BRACKET CLOCK Eardley Norton London Ca. 1775
Signed: Eardley Norton London
The eight-day, spring-driven double-fusee movement of this bracket clock consists of going and striking trains with trip repeat. The going train has dead-beat escapement and a short pendulum. The striking train indicates the hours fully on a bell. This can be repeated at all times by pulling a chord to the side of the clock. The backplate is profusely engraved with scroll motifs around the engraved signature cartouche: Eardley Norton London.
The shouldered arched brass dial has a silvered brass chapter ring with Roman hour numerals, Arabic five-minute and minute divisions.

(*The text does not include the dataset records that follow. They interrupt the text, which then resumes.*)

Computed values

r2SCAN+SOC gives Tl2LiMnH6 (P-3m1) (at 2 GPa) a magnetic moment of 0.20 μ_B/atom.
Experiment gives unstrained Cu2HgSnTe4 (tetragonal, I-42m) a = 6.191 Å and a density of 6.66 g/cm³ (directly measured, not X-ray). r2SCAN meta-GGA gives tetragonal Cu2HgSnTe4 (I-42m, No. 121) (uniaxial strain ε = +2.4% along [001]) an a-axis lattice constant of 6.203 Å, a lattice constant c of 12.66 Å, a calculated density of 6.521 g/cm³, an average distance from each atom to its closest neighbor of 2.648 Å, a shortest Sn–neighbor distance in the first coordination shell of 2.817 Å and a maximum distance from Sn to its first-shell neighbors of 2.817 Å.
DFT (PBEsol) gives Ba2Rh2Zn (R-3m) (+0.8% biaxial strain in the (10-10) plane) an a-axis lattice constant of 4.428 Å, a lattice constant c of 28.49 Å, a calculated density of 5.590 g/cm³, an average distance from each atom to its closest neighbor of 2.699 Å, a shortest Rh–neighbor distance in the first coordination shell of 2.580 Å and a maximum distance from Rh to its first-shell neighbors of 2.877 Å.
MVS gives trigonal HgMn3Se3Te (P3m1, No. 156) (ferromagnetically ordered) a largest on-site spin moment of 4.517 μ_B.
r2SCAN meta-GGA gives monoclinic BaSbAs2 (C2/m, No. 12) (+4.5% [010]/[100] shear strain) a N(E) within ~0.2 eV of EF of 0.051 states/eV per atom, a strain energy Es of 5.055 meV per atom and a τ of 1.185 GPa.
HSE06+D3 predicts that cubic neon (Im-3m, No. 229) (pressure: 2 GPa) (remark: doubtful: two programs disagree under rVV10) has an a-axis lattice constant of 3.117 Å, an average distance from each atom to its closest neighbor of 2.699 Å and an average Ne-site bond length (8 nearest neighbors) of 2.699 Å.
optPBE-vdW predicts that tetragonal U2Nb (I4/mmm, No. 139) has a calculated E_gap of 0.00 eV.
r2SCAN meta-GGA gives triclinic In2AlGaSe4 (P1, No. 1) ((010) plane strained biaxially by -0.8%) a directionally averaged hole effective mass (harmonic mean) of 0.302 m_0.
r2SCAN meta-GGA predicts that monoclinic SrPb2SnTe3S (Pm, No. 6) (uniaxial strain ε = -1% along [100]) has an effective mass of electrons of 0.34 m_0.
DFT (PBEsol) gives CrBiSe2 (R-3m) a N(E) within ~0.4 eV of EF of 0.354 states/eV per atom, a highest zone-center phonon frequency of the computed cell of 280.5 1/cm and a largest on-site spin moment of 2.773 μ_B.
HSE06 hybrid DFT gives tetragonal FeIr4In3 (P4/mmm, No. 123) an E_form of -0.22 eV per atom.
r2SCAN meta-GGA gives hexagonal VNiSb (P63/mmc, No. 194) a calculated E_gap of 0.00 eV.
DD-RSH-CAM predicts that monoclinic Rb2I3Br (C2/m, No. 12) (at the lattice parameters of K2I3Br) has a calculated Eg (direct) of 4.371 eV.
MACE-MPA-0 (machine-learned potential) gives trigonal Sr2In6Pb (P-3m1, No. 164) a Voigt–Reuss–Hill shear modulus of 3.60 GPa, an isotropic Young's modulus in the Voigt–Reuss–Hill (VRH) scheme of 10.38 GPa, an elastic stiffness constant C11 of 34.39 GPa, an elastic stiffness constant C12 of 29.15 GPa, an elastic stiffness constant C13 of 25.05 GPa and an elastic stiffness constant C33 of 36.15 GPa.
B1WC gives Mg2RuH6 (Fm-3m) (-1% uniaxial strain along [111]) a calculated E_gap of 4.40 eV.
r2SCAN meta-GGA gives Sc8Fe3RuPd4 (I4/mmm) (at 6 GPa) a V/N of 15.8 Å^3/atom.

There is a date aperture in the matted centre above the VI. The time is indicated by a pair of fine pierced blued-steel hands. There are two subsidiary dials above the chapter ring, the left one for switching of the striking: strike/silent, the right one for regulating timekeeping, a so-called rise-and-fall dial. Between these two is the maker’s signature: Eardley Norton London. The four corners are embellished by cast-brass spandrels.
The walnut-veneered oak bell-top case of this bracket clock shows quality in its finishing, notably in the chamfered corners, which are fluted and reeded. It has windows on all sides with brass-framed glass, so that the movement is entirely visible. The glass in the back door is also arched. There are brass carrying handles of both sides, whilst the front door has pierced sound frets in the top corners. The clock is surmounted by five vase-shaped finials, the top one on a reeded base with delicately pierced supports to the sides. Top and bottom of the case are moulded, whilst the clock rests on four brass bracket feet.
Duration 8 days
Height 48 cm
Width 32 cm
Depth 20 cm
Brian Loomes, Watchmakers & Clockmakers of the World, London, 2006, p. 575.
Eardley Norton was born in Lincolnshire in 1728 and was active as a clockmaker in London, in 1762 in St John Street. In 1770 he became a member of the Clockmakers’ Company. A year later he obtained a patent for a striking mechanism for clocks and for repeat work in a watch. He died in 1792.